Avoid using namespace std
. It doesn't even save any typing in this program.
serialNumber
doesn't need to be global.
Consider using unsigned types for numbers when negatives can't be present.
Whilst there's nothing wrong with the factorial
function (and I certainly wouldn't recommend making it recursive), we can skip the i==1
iteration:
constexpr unsigned int factorial(unsigned int n)
{
unsigned int k = 1;
for (unsigned int i = 2u; i <= n; ++i) {
k *= i;
}
return k;
}
Note that we need to be very careful with our inputs to avoid overflow here.
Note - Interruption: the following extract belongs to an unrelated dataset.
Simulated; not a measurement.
{"formula": "Co3Ni2Ir3", "space_group": "C2/m", "property": "Mössbauer parameters", "of": {"nucleus": "193Ir"}, "method": {"name": "r²SCAN", "program": "our DFT code", "known_error": "In our tests its isomer shifts missed 7 measured ones by 0.12 mm/s on average, of a range of 2.5, but none was in an alloy."}, "notes": ["The parameters are for atoms at rest. They are calculated with harder PAW data than usual. Velocities are for the γ ray of 73 keV. The splitting has the sign of eQVzz, for the ground level's tabulated quadrupole moment Q of +751 mb (Stone, IAEA, INDC(NDS)-0833, 2021). A site's number counts its element's sites in the structure's order.", "The hyperfine field rests on the calculated magnetic order, leaves out its orbital and dipolar parts, which can be as large, and isn't given as a value. It has hardly been tested at this nucleus, and may be several times off.", "The isomer shift is against Ir metal, from the density at the nucleus by a straight line that is fitted to the measured shifts of 7 sites. So few sites make the known error itself unsure, and five of them are complex ions, which we calculated in salts of our own choice. We have compared this nucleus's splitting with measurement in only one oxide, where they agreed.", "Spin–orbit coupling is left out, which can move the gradients at and beside Ir. In our tests it moved some heavy elements' by next to nothing, and Bi's in Bi₂Se₃ by over half.", "The gradients are those of the magnetic state, whose order, uneven filling of the orbitals or slight distortion can give a site a gradient or an asymmetry that the structure's symmetry forbids.", "In our repeats, our DFT code's and VASP's largest splittings of this nucleus differed by over a quarter in 8 of 34 crystals.", "Where the asymmetry is near 1, the signs and Vzz's axis say little.", "The remaining notes are on the crystal's structure and ground state.", "r²SCAN puts the magnetic metals Cr, Fe and Co too low in energy beside many of their compounds, so one that has been made can seem unstable, most of all where that element is among its competing phases.", "r²SCAN can give a metal moments that are too large, or that the real one lacks, and can choose the wrong order."], "structure": {"cell": {"a": 16.887, "b": 2.634, "c": 4.432, "beta": 93.43}, "sites": [["Co", "2a", 0, 0, 0], ["Co", "4i", 0.1279, 0, 0.3728], ["Ni", "4i", 0.2507, 0, 0.7416], ["Ir", "2d", 0, 0.5, 0.5], ["Ir", "4i", 0.3719, 0, 0.1223]], "relaxed_in": "r²SCAN", "starting_structure": "a calculated one from the Alexandria database"}, "values": {"sites": {"Ir1": {"isomer_shift_mm_per_s": 0.55, "contact_hyperfine_field_T": null}, "Ir2": {"isomer_shift_mm_per_s": 0.73, "contact_hyperfine_field_T": null}}, "mean_isomer_shift_mm_per_s": 0.67}, "ground_state": {"method": "r²SCAN", "program": "our DFT code", "energy_above_hull_meV_per_atom": 84, "magnetic_order": "ferromagnetic"}, "notes_on_the_results": {"notes": ["At Ir1 the calculation gives a contact hyperfine field of −96.9 T, counted as positive along the crystal's net spin moment.", "At Ir2 the calculation gives a contact hyperfine field of −86.2 T, counted as positive along the crystal's net spin moment.", "By Löwdin's projections, Ir1's d orbitals hold 8.03 electrons, and dxy + dx²−y² − (dxz + dyz)/2 − dz² is −0.15, with z along the axis of Vzz; Ir2's d orbitals hold 8.05 electrons, and dxy + dx²−y² − (dxz + dyz)/2 − dz² is +0.10, with z along the axis of Vzz. These counts move charge from anions to cations, so they compare only between sites with like neighbours, and to about 0.03 electron. A positive imbalance makes Vzz more positive, but uneven p orbitals, which aren't counted, often outweigh it."]}, "run_times": {"this_property": ["Our DFT code, r²SCAN single point with electric field gradients (8 atoms, 4,480 k-points, spin-polarised, 800 eV cutoff): 6.5 min on 32 vCPUs (AMD EPYC).", "Our DFT code, r²SCAN single point with electric field gradients (8 atoms, 1,980 k-points, spin-polarised, 800 eV cutoff): 4.6 min on 16 vCPUs (AMD EPYC).", "Our DFT code, r²SCAN single point (8 atoms, 960 k-points, spin-polarised): 75 s on 16 vCPUs (AMD EPYC).", "Together these used 5.0 vCPU-hours."]}}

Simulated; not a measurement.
{"formula": "Sr2IrAuN", "space_group": "P4/mmm", "property": "orbital make-up of the electronic states", "method": {"name": "r²SCAN, with Löwdin's projections of the states", "program": "our DFT code", "known_error": "In our tests on 61 crystals, our DFT code and VASP agreed within 0.05 eV on a centre and 1 point on a share nine times in ten, but another choice of orbitals often changes a share by 10 to 60% of itself, and typically moves a centre by 0.1 eV, or by 0.3 for an early metal's d and 0.7 for a metal's p."}, "notes": ["Our DFT code projects the states on free atoms' orbitals, made orthogonal by Löwdin's method, and our own script averages over energy, so counts and shares are approximate.", "A shell's centre is the mean energy of the middle 80% of its filled states, over all its element's atoms, and its marks are the means around their 10% and 90% points. Its count includes its share of the bonds, so a formally empty shell has one too.", "What a shell has below the lowest energy that is counted, as in the 2s bands of N, O and F, is left out, so its count can be short.", "Energies are from the Fermi level, and states are counted down to −12 eV. A shell may have gaps between its marks, so its centre is a mean and needn't be a level. Weight in a distant band can pull a mark far out, and the centre too.", "Densities of states are of both spins, and are converged to about 5%, except beside narrow peaks and in dips. Those at the Fermi level are averaged over about 0.1 eV, so beside a steep edge they take in its tail.", "The rest of the states lies in shells that aren't named, such as most elements' outer s, or in no orbital, as between the atoms. Most metals' empty p shells aren't projected on, so their neighbours' counts and shares take in part of that weight.", "The empty d shell of Sr is projected on for the shares, and not for the counts.", "The d shell of Sr is wide enough to take in part of the neighbours' states, so its weight at the Fermi level can be too high.", "These states are calculated without spin–orbit coupling, which would split Au 5d and Ir 5d."], "values": {"filled_shells": {"Ir 5d": {"electrons_per_atom": 7.8, "centre_eV": -2.9, "lower_mark_eV": -6.1, "upper_mark_eV": -1.5}, "Au 5d": {"electrons_per_atom": 9.9, "centre_eV": -4.53, "lower_mark_eV": -4.8, "upper_mark_eV": -4.1}, "N 2p": {"electrons_per_atom": 4.3, "centre_eV": -5.11, "lower_mark_eV": -7.6, "upper_mark_eV": -2.1}}, "states_at_the_fermi_level_per_eV_per_atom": 0.36, "mean_states_per_eV_per_atom_in_ranges_from_the_fermi_level": {"−1.5 to 0 eV": 0.25, "−0.3 to 0 eV": 0.37, "0 to 0.3 eV": 0.37, "0 to 1.5 eV": 0.44}, "shares_at_the_fermi_level_percent": {"Sr 4d": 48, "Ir 5d": 19, "N 2p": 10, "Au 5d": 2, "the rest": 21}, "states_at_the_fermi_level_per_eV_per_atom_of_its_element": {"Sr 4d": 0.44, "Ir 5d": 0.35, "Au 5d": 0.031, "N 2p": 0.18}}, "structure": {"cell": {"a": 5.418, "c": 3.759}, "sites": [["Sr", "2e", 0, 0.5, 0.5], ["Ir", "1a", 0, 0, 0], ["Au", "1c", 0.5, 0.5, 0], ["N", "1b", 0, 0, 0.5]], "relaxed_in": "r²SCAN", "starting_structure": "a calculated one from the Open Quantum Materials Database"}, "ground_state": {"method": "r²SCAN", "program": "our DFT code", "energy_above_hull_meV_per_atom": 0, "magnetic_order": "none"}, "notes_on_the_results": {"notes": ["Within 1.5 eV of the Fermi level the density of states, per eV and atom and averaged over about 0.1 eV, is highest (0.63) at +1.15 eV. Within 1.5 eV of the Fermi level it is lowest (0.16) at −1.10 eV."]}, "run_times": {"this_property": ["Our DFT code, r²SCAN single point with density of states, 2 runs (5 atoms, 490 k-points, 2,592-point k-mesh for the density of states): 27 to 28 s each on 4 vCPUs (AMD EPYC).", "Of these, the runs added for the analysis of the shells (methods run: r²SCAN) used 1.8 vCPU-minutes.", "Of these, the runs added for the analysis of the Fermi level (methods run: r²SCAN) used 1.9 vCPU-minutes.", "A calculation may also rest on runs that weren't added for it."]}}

With a 16-bit int
, we can compute factorials only up to 8!, and with 32-bit int
, a maximum of 12!. Consider throwing a std::range_error
when the output is too large to represent:
#include <limits>
#include <stdexcept>
constexpr unsigned int factorial(unsigned int n)
{
unsigned int k = 1;
for (unsigned int i = 2u; i <= n; ++i) {
if (k >= std::numeric_limits<decltype(k)>::max() / n) {
throw std::range_error("factorial");
}
k *= i;
}
return k;
}
Reduce scope of variables, and keep the names of related variables obviously connected; i.e. instead of using numbers for the factorials, include a
, b
or c
in their names (e.g. fa
, fb
, fc
).
We can reduce the search space by limiting the loops so that we don't repeat tests so much (given that both operations are commutative):
for (unsigned a = 1; a < 11; ++a)
{
auto const fa = factorial(a);
for (unsigned b = 1; b <= a; ++b)
{
auto const fb = factorial(b);
for (unsigned c = 1; c <= b; ++c)
{
auto const fc = factorial(c);
Notice how the inner loops reach but don't exceed the current value of the containing loop.
Prefer '\n'
to std::endl
when there's no need to flush the output immediately (in fact, when a newline and flush are both needed, I prefer to write << '\n' << std::flush
to be absolutely clear what we want).
Modified code
#include <iostream>
#include <limits>
#include <stdexcept>
constexpr unsigned int factorial(unsigned int n)
{
unsigned int k = 1;
for (unsigned int i = 2u; i <= n; ++i) {
if (k >= std::numeric_limits<decltype(k)>::max() / n) {
throw std::range_error("factorial");
}
k *= i;
}
return k;
}
int main()
{
for (unsigned a = 1; a < 11; ++a) {
auto const fa = factorial(a);
for (unsigned b = 1; b <= a; ++b) {
auto const fb = factorial(b);
for (unsigned c = 1; c <= b; ++c) {
auto const fc = factorial(c);
if (fa + fb + fc == a * b * c) {
std::cout << "Pass:" << " "
<< a << " & " << b << " & " << c
<< '\n';
}
}
}
}
}
Exercise
What would you change to extend this to search for N numbers whose product equals the sum of their factorials, when N is given at run time?